It seems logical that good education can only be acquired if one have enough money to spend because all supporting factors require funds and other resources to be realized, so much so in a developing country as the Philippines. One of the most evident problems is the poor having less access to good education. Good education require both the hardware (school buildings, books, supplies, equipment) and software (trained and dedicated teachers, healthy citizens) components that require funds from both the government and the people themselves.
Majority of those living below the poverty line are not able to finish basic education. Even if elementary and even high school education is provided free in the country, the very poor do not have enough money to spend for jeepney fares and “baon” so they are forced to stop and earn first to satisfy their stomach. This is particularly true in remote barrios in the provinces where schools could not be suitably located to serve far areas.
These thinly populated areas are the one most neglected or even forgotten by the local and national government. Considering that schools are near their residences and travelling is not a problem, these children of the poor do not have enough nutrition for their body and mind to develop properly and normally. Coupled with the lack of time to study because they also have to work to earn a living they may not be able to cope up and again loose interest and then stop studying.
Lastly, considering further that these poor children have enough nourishment and also enough time to study, insufficient school facilities like library, computers, laboratories and other teaching aids like audio visual rooms are usually not adequately provided for, if at all, in most public schools where poor students study. Several students share dilapidated books and obsolete computers with pirated softwares. Science experiments are imagined due to lack of materials and apparatus. Speech labs are limited to the very rich cities like Makati.

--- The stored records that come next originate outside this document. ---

At the DFT (PBEsol) level, Co2PdFe (P21/m) shows a density of states within about 0.2 eV of the Fermi level of 1.082 states/eV per atom, a spin polarisation near the Fermi level of -69.74 % and a largest spin moment on one atom of 2.600 μB.

At the DFT (r2SCAN) level, the cobalt copper silicide CoCuSi2 (Pmn21) (in the unit cell of CoAuSi2) shows a density of states within about 0.2 eV of the Fermi level of 0.451 states/eV per atom.

According to rSCAN, Pd2Ni2GeSi3 (Pm) (+3% biaxial strain in the (001) plane, other dimensions held) has a density of states within about 0.2 eV of the Fermi level of 0.284 states/eV per atom.

According to vdW-DF-C09, the barium zirconium ruthenium oxide Ba2ZrRuO6 (P4/mmm) has a density of states within about 0.2 eV of the Fermi level of 0.469 states/eV per atom, a spin polarisation near the Fermi level of 3.35 % and a largest spin moment on one atom of 0.209 μB.

At the LDA (VWN) level, NbWS2Se2 (P3m1) shows a density of states within about 0.2 eV of the Fermi level of 0.465 states/eV per atom.

According to optB86b-vdW, PbSiCSn (R3m) (+2.25% shear strain between [1-100] and [0001]) has a density of states within about 0.2 eV of the Fermi level of 0.356 states/eV per atom and a mean Fermi velocity of 8.094 10⁵ m/s.

At the DFT (PBE) level, the bismuth telluride BiTe (R-3m) (-1% equibiaxial strain in (0001)) shows a density of states within about 0.2 eV of the Fermi level of 0.714 states/eV per atom, an energy relative to the unstrained cell of 1.663 meV/atom and a mean in-plane stress, positive in tension of -0.589 GPa.

At the SCAN level, the molybdenum platinum selenide MoPtSe4 (P-6m2) (at a pressure of 1.5 GPa) shows a density of states within about 0.2 eV of the Fermi level of 0.513 states/eV per atom.

According to revPBE, the zirconium tungsten carbide ZrWC (P3m1) has a density of states within about 0.2 eV of the Fermi level of 0.513 states/eV per atom and a mean Fermi velocity of 2.127 10⁵ m/s.

According to DFT (PBEsol), SiSn (I-4m2) has a density of states within about 0.2 eV of the Fermi level of 0.419 states/eV per atom and a mean Fermi velocity of 12.10 10⁵ m/s.

In the lab, CoPt (CuAuI type, P4/mmm) shows an ordered moment of 1.6 μB (for Co, ordered). According to DFT (PBEsol), Bh-ordered CoPt has a density of states within about 0.2 eV of the Fermi level of 0.966 states/eV per atom, a mean Fermi velocity of 3.819 10⁵ m/s, a spin polarisation near the Fermi level of -62.85 % and a largest spin moment on one atom of 1.933 μB.

According to DFT (PBE), TiPtSiGe (Pmn21) (+3% uniaxial strain along [100], other dimensions held) (remark: doubtful: the average over energy may be far from the value at the Fermi level itself, and can even change the other way) has a density of states within about 0.2 eV of the Fermi level of 0.417 states/eV per atom.

According to DFT (PBE), AlV3O6 (R3) has a density of states within about 0.2 eV of the Fermi level of 0.697 states/eV per atom, a spin polarisation near the Fermi level of 99.72 % and a largest spin moment on one atom of 1.871 μB.

At the DFT (PBE) level, the molybdenum iron gallium carbide Mo3Fe3Ga2C2 (P-4m2) shows a density of states within about 0.2 eV of the Fermi level of 0.818 states/eV per atom, a spin polarisation near the Fermi level of -27.81 % and a largest spin moment on one atom of 1.771 μB.

At the DFT (PBE) level, a 2D sheet of vanadium selenide VSe2 (in the unit cell of SnSe2) shows a density of states within about 0.2 eV of the Fermi level of 1.302 states/eV per atom, a spin polarisation near the Fermi level of 91.47 % and a largest spin moment on one atom of 1.444 μB.

According to DFT (LDA), Sn3SiC2 (P3m1) (in the unit cell of Ge3SiC2) (remark: doubtful) has a density of states within about 0.2 eV of the Fermi level of 0.266 states/eV per atom.

At the DFT (PBE) level, RuCoSi4 (P4/mmm) (at 16 GPa) shows a density of states within about 0.2 eV of the Fermi level of 0.366 states/eV per atom.

According to DFT (r2SCAN), the gold thallium telluride AuTlTe2 (I-4m2) has a density of states within about 0.2 eV of the Fermi level of 0.566 states/eV per atom and a mean Fermi velocity of 5.663 10⁵ m/s.

According to DFT (PBE), TiNbRu4Al2 (R-3m) (+1% biaxial strain in the (0001) plane, other dimensions held) has a density of states within about 0.2 eV of the Fermi level of 0.575 states/eV per atom, an energy relative to the unstrained cell of 4.480 meV/atom and a mean in-plane stress, positive in tension of 4.781 GPa.

At the DFT (PBE) level, the zirconium titanium nitride ZrTiN (Cmmm) (+2% axial strain along [010] at fixed cross-section) shows a density of states within about 0.2 eV of the Fermi level of 0.575 states/eV per atom, an energy relative to the unstrained cell of 6.287 meV/atom and a uniaxial stress, positive in tension of 6.741 GPa.

At the DFT (PBE) level, GeSi3C3Sn (P3m1) shows a density of states within about 0.2 eV of the Fermi level of 0.149 states/eV per atom.

At the PBEsol+SOC level, the yttrium selenide YSe (Fm-3m) (in the unit cell of YTe) shows a density of states within about 0.2 eV of the Fermi level of 0.711 states/eV per atom and a mean Fermi velocity of 6.348 10⁵ m/s.

According to DFT (PBE), the tungsten molybdenum nitride WMo3N4 (P2/m) (ε_[010] = +1%, uniaxial) has a density of states within about 0.2 eV of the Fermi level of 0.442 states/eV per atom, an energy relative to the unstrained cell of 1.428 meV/atom and a uniaxial stress, positive in tension of 4.692 GPa.

At the DFT (LDA) level, Co3GeSi4 (R3) shows a density of states within about 0.2 eV of the Fermi level of 0.615 states/eV per atom.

At the DFT-PBEsol level, a neutral In-on-Ga antisite in InGaNAs (space group R3m) (28-atom cell) shows an average outward displacement of the defect's nearest neighbors of 0.304 angstrom and a maximum host-atom displacement Δr_max of 0.308 angstrom.
At the DFT-r2SCAN level, a neutral Co vacancy in quaternary Heusler VFeCoAl (space group F-43m) (32-atom cell) (remark: doubtful) shows an average outward displacement of the defect's nearest neighbors of -0.062 angstrom and a maximum host-atom displacement Δr_max of 0.069 angstrom.
According to DFT-r2SCAN, a neutral O vacancy (site 1 of 6) in SnSiGeO₆ (space group No. 1) (supercell size: 27 atoms) (remark: doubtful: the result may have an error that comes from the set-up or the analysis) has an average outward displacement of the defect's nearest neighbors of -0.051 angstrom.
At the DFT-PBEsol level, neutral Ca on the Sb site (site 1 of 4) in ordered Ba₀.₅Ca₀.₅Sb₂ (space group No. 6) (supercell size: 24 atoms) shows an average outward displacement of the defect's nearest neighbors of 0.022 angstrom and a maximum host-atom displacement Δr_max of 0.295 angstrom.
At the DFT-PBEsol level, neutral Si on the Sn site in Sn₂Si₅Ge₇ (space group No. 44) (supercell size: 28 atoms) shows an average outward displacement of the defect's nearest neighbors of -0.169 angstrom and a maximum host-atom displacement Δr_max of 0.190 angstrom.
At the PBE+D3(BJ) level, neutral W on the Nb site in NbWS₄ (space group No. 51) (supercell size: 24 atoms) shows an average outward displacement of the defect's nearest neighbors of -0.034 angstrom and a maximum host-atom displacement Δr_max of 0.037 angstrom.
At the DFT-PBEsol level, a neutral Si vacancy in Ge₅Si (space group No. 156) (supercell size: 24 atoms) shows an average outward displacement of the defect's nearest neighbors of -0.507 angstrom and a maximum host-atom displacement Δr_max of 1.633 angstrom.
According to DFT-PBEsol, a neutral Na vacancy in NaBiSSe (space group R3m) (28-atom cell) has an average outward displacement of the defect's nearest neighbors of 0.055 angstrom and a maximum host-atom displacement Δr_max of 0.090 angstrom.
According to DFT-PBE, a neutral Al vacancy in ordered Ga₀.₇₅Al₀.₂₅As (space group No. 156) (supercell size: 32 atoms) has an average outward displacement of the defect's nearest neighbors of -0.134 angstrom and a maximum host-atom displacement Δr_max of 0.234 angstrom.
At the DFT-PBE level, a neutral W vacancy in W2Mo (space group P-3m1) (27-atom cell) shows an average outward displacement of the defect's nearest neighbors of -0.012 angstrom and a maximum host-atom displacement Δr_max of 0.034 angstrom.
According to DFT-PBEsol, neutral Ru on the Pt site in Ru₃Pt (space group No. 221) (supercell size: 32 atoms) has an average outward displacement of the defect's nearest neighbors of -0.022 angstrom and a maximum host-atom displacement Δr_max of 0.022 angstrom.
According to DFT-PBEsol, neutral Ti on the Sr site in Sr₂HfTiO₆ (space group No. 87) (supercell size: 30 atoms) has an average outward displacement of the defect's nearest neighbors of -0.063 angstrom and a maximum host-atom displacement Δr_max of 0.728 angstrom.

In a Third World country like the Philippines, honest to goodness good education can only be accessible by those who have the monetary means -the upper class and middle class. Several of the very poor that have the luck, shear fate and the determination and perseverance could succeed on achieving it especially with the support of dedicated and righteous teachers. But even this would be very elusive if major reforms in government are not instituted. It is not an easy task, because it is like a chicken-and-egg thing between education and poverty. But as for me, address poverty first!